Las Vegas new-home prices rose in March, bucking a national trend, The Wall Street Journal reported this week.
And Opendoor, a real estate technology company helping homeowners sell homes by offering to buy those homes, is seeing this trend’s dynamics in Southern Nevada.
Opendoor, which is based in San Francisco and has Las Vegas offices, uses software, including a smartphone app, and market data to buy, list and re-sell the homes it buys.
The Journal said Las Vegas had the nation’s fastest home-price growth in the for the 10th straight month, at 8.2 percent. Phoenix followed with 6.1 percent growth. These cities’ trends contrasted with other Western U.S. markets; Seattle and San Francisco both had double-digit-percentage annual price gains a year ago but are growing just more than 1 percent now.
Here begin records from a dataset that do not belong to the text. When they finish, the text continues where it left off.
Simulation summary

Q: What does rev-vdW-DF2//r²SCAN+rVV10 give for SiH3(NMe2) adsorbed on Si(100)-(2×1), with one H on each dimer atom (not dissociated, surface concentration 0.85E14 cm-2) (remark: not checked against measurements)?
A: The adsorption energy (negative if bound) is -0.36 eV.

Task: estimate the r²SCAN ΔSCF result for F incorporated on the O sublattice in sinoite (Si2N2O) (charge -1, atom: N with 3 Si at 1.70 to 1.94 Å, 2.6 Å from the defect) (remark: such values missed their lab check).
Answer: EB(N 1s) − EB(N 1s, perfect crystal) -1.39 eV, initial-state contribution to the N 1s core-level shift relative to the perfect crystal -1.08 eV and final-state term of the N 1s CLS (referenced to the defect-free bulk) -0.31 eV

Task: estimate the TASK on r²SCAN geometries result for 1.0×10²¹ cm⁻³ Ga-doped SiC (polytype 4H, P63mc, Si-site dopant fraction 2.08%) (uncharged dopants in a regular array, each on a hexagonal site next to 4 carbon atoms, r2SCAN lattice as before doping, 3m symmetry at the dopant, SOC ignored) (remark: the same calculation in HSE06 missed its lab check; another form is close in energy, and other methods may prefer it).
Answer: m*_opt along c (rigid-band model of the undoped host at the same hole density) 0.942 m_e and optical (conductivity) effective mass of holes normal to the c axis (undoped host, RBA, same carrier density) 1.07 m_e

Task: estimate the ωB97M-V//ωB97X-D3(BJ) result for an intermediate of the gas-phase oxidative addition RhCl(PF3) + SiH4 → RhH(SiH3)Cl(PF3) (triplet, with both the old and the new bonds) (remark: not checked against measurements).
Answer: H − H(separated reactants) at 298 K -58.3 kJ/mol

Task: estimate the rev-vdW-DF2 result for the reaction MoO(PhEt)* → Mo(PhEt)* + O* on Mo(321) (PhEt: ethylbenzene) (remark: this method puts whole depositions too far uphill).
Answer: energy of reaction with all species adsorbed separately 0.08 eV

Task: estimate the r²SCAN+rVV10 on rescaled rev-vdW-DF2 geometries result for a substitutional Si impurity at a lattice site 2.2 Å beneath the (110) surface of W (remark: the same calculation in rev-vdW-DF2 missed its lab check on pure metals).
Answer: Si_W defect formation energy with chemical potentials from solid Si and solid W 0.68 eV and ΔE_seg (this site minus the equivalent site at 4.4 Å depth) 0.15 eV

Task: estimate the RPBE on r²SCAN geometries result for Mo on Cu's site in amorphous Cu50Ta50 (mean over sites) (remark: not checked against measurements; a learned potential made the glass; only 1 site gave a value; sites were chosen for an easy hop of the host's atom).
Answer: activation barrier for a jump into an adjacent vacant Cu site 0.95 eV

Q: What does ωB97M-V/SMD//B3LYP-D4 give for the reaction Ti(OH)3-OTi(OH)3 + HO2⁻ (aq, Ti-O cleavage, anion O-O bond kept, TiO2 cluster model) (3 additional explicit waters, etchant concentration 1 mol L⁻¹, via initial coordination of the entering ligand to the metal, not the lowest route located) (remark: this method missed its lab check; the metal has fewer neighbors than in many solids, so may react far more easily than its film; the metal may hold too few waters; ωB97M-V's barriers on metals are below measured ones; forms with a further bridge, which can be much lower, were left out)?
A: The ΔG‡ at 25 °C (maximum rise in G from the reactants or any prior minimum) is 51.5 kJ/mol.

Task: estimate the B3LYP-D4/C-PCM result for aqueous-phase rupture of the Si–O linkage by H2O, facilitated by H3PO4, in gallium silicate modeled as the cluster Si(OH)3-OGa(OH)2(H2O) (3 additional explicit water molecules, 1 M etchant, associative mechanism) (remark: this method missed its lab check; the metal has fewer neighbors than in many solids, so may react far more easily than its film; the metal may hold too few waters; forms with a further bridge, which can be much lower, were left out).
Answer: Gibbs free energy at 25 °C of the upper point relative to the lower point (points taken from the ωB97M-V barrier) 92.8 kJ/mol

Task: estimate the RPBE//rev-vdW-DF2 result for the reaction Hf(N(CH3)2)2* → Hf(N(CH3)2)* + N(CH3)2* on Si-terminated HfSi(210) (axes b < c < a) (remark: this method puts whole depositions too far uphill).
Answer: energy of reaction with all species adsorbed separately 0.94 eV

Task: estimate the rev-vdW-DF2 with HSE06 band edges result for Ba incorporated on the Si sublattice in 3C-SiC [F-43m] (atoms exchanged with reservoirs of the pure elements) (remark: not converged with the cell's size; not checked against measurements).
Answer: energy of defect formation with the Fermi level at the gap centre 9.32 eV and equilibrium charge state for a mid-gap Fermi level 1 e

Task: estimate the PBE0-D3(BJ) on r²SCAN+rVV10 geometries result for the reaction Si-H + HCl → Si-Cl + H2 of one molecule with one Si-H bond in a-SiC:H with 42 at.% H (modeled as Si40C44H60) (one representative site, reacting bond 1.48 Å, attacked Si coordinated by H (1.48 Å) and 3 C (1.85, 1.87, 1.89 Å), leaving H by 1 Si) (remark: not checked against measurements; the glass is a bond-switching model).
Answer: pre-reaction complex (PRC) formation energy from the free gas molecule and the empty glass host -0.01 eV

Q: What does harmonic transition-state theory on r²SCAN+rVV10//rev-vdW-DF2 give for CN* dissociation to C* and N* on the Al/Co termination of CoAl(110) (remark: the same calculation in rev-vdW-DF2 missed its lab check on barriers; the slab's lower magnetic state isn't used)?
A: The log10 of the forward rate constant in s⁻¹ at 200 °C is -9.2, the log10 of the forward rate constant in s⁻¹ at 300 °C is -5.4, the log10 of the forward rate constant in s⁻¹ at 400 °C is -2.7 and the log10 of the reverse reaction rate per site in s⁻¹ at unit coverages and 300 °C is -5.0.

Task: estimate the LAK on r²SCAN geometries result for a Zn atom (bonded to 4 O; 2.83 Å from the defect) at an O vacancy holding one H (charge +1; as H on metal; the missing O was bonded to 2 In and 2 Zn; nearest metals In at 1.9 Å, In at 2.4 Å, Zn at 2.8 Å, Zn at 2.8 Å and Zn at 3.0 Å) in InGaZnO4 quenched into the amorphous state at 270 K ps⁻¹ (remark: such values missed their lab check; a learned potential made the glass; the sign means little, as η is near 1).
Answer: nuclear quadrupole coupling constant C_Q of ⁶⁷Zn 8.7 MHz

Task: estimate the transition-state theory with Eckart tunneling on PW6B95-D3(BJ)//ωB97X-D3(BJ) result for the gas-phase reaction HfCpCl3 + SiH3NHSiH3 → Hf(N(SiH3)2)Cl3 + CpH (second reactant: a molecular model of an imide bridge; surface modeled: silicon nitride) (remark: not checked against measurements; another of the model's groups binds in the highest saddle, which may lie too low).
Answer: log10 of the bimolecular rate constant in cm³/(molecule·s) at 100 °C (high-pressure limit) -32.9, log10 of the bimolecular rate constant in cm³/(molecule·s) at 200 °C (high-pressure limit) -29.5, log10 of the bimolecular rate constant in cm³/(molecule·s) at 300 °C (high-pressure limit) -27.2 and log10 of the bimolecular rate constant in cm³/(molecule·s) at 400 °C (high-pressure limit) -25.6

Task: estimate the DFT-r2SCAN result for an O atom (neighbours Ga at 1.85 Å (which has 4 O), Ga at 1.88 Å (3 O), Zn at 1.98 Å (4 O); 2.8 Å from the defect) at an O vacancy (charge +1; the missing O was bonded to 3 Ga; nearest metals Ga at 1.6 Å, Ga at 1.9 Å, Ga at 2.1 Å, Zn at 3.2 Å and Ga at 3.2 Å) in amorphous oxide of Ga and Zn in the atomic ratio 2:1 (remark: a learned potential made the glass; this form is never the stable one in HSE06).
Answer: integrated s spin density within the atom's PAW sphere 0.007 electrons and p contribution to the atom's net spin in its projector augmented-wave (PAW) sphere 0.072 electrons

The Journal reported Tuesday that the S&P CoreLogic Case-Shiller National Home Price Index, which gauges average home prices in major U.S. metropolitan areas, rose 3.7 percent in the year ending in March, down from 3.9 percent the previous month.
Existing-home sales have also been declining, falling 4.4 percent in April from a year earlier, the Journal reported, their 14th straight monthly year-to-year dip.
“For the past few years, home prices in the Valley have skyrocketed, but that’s not sustainable in the long run and we’re already seeing a bit of a cooldown,” said Ana Usma with Opendoor. “We expect the market will continue to equalize and become friendlier for buyers as metro-wide price increases cool down.”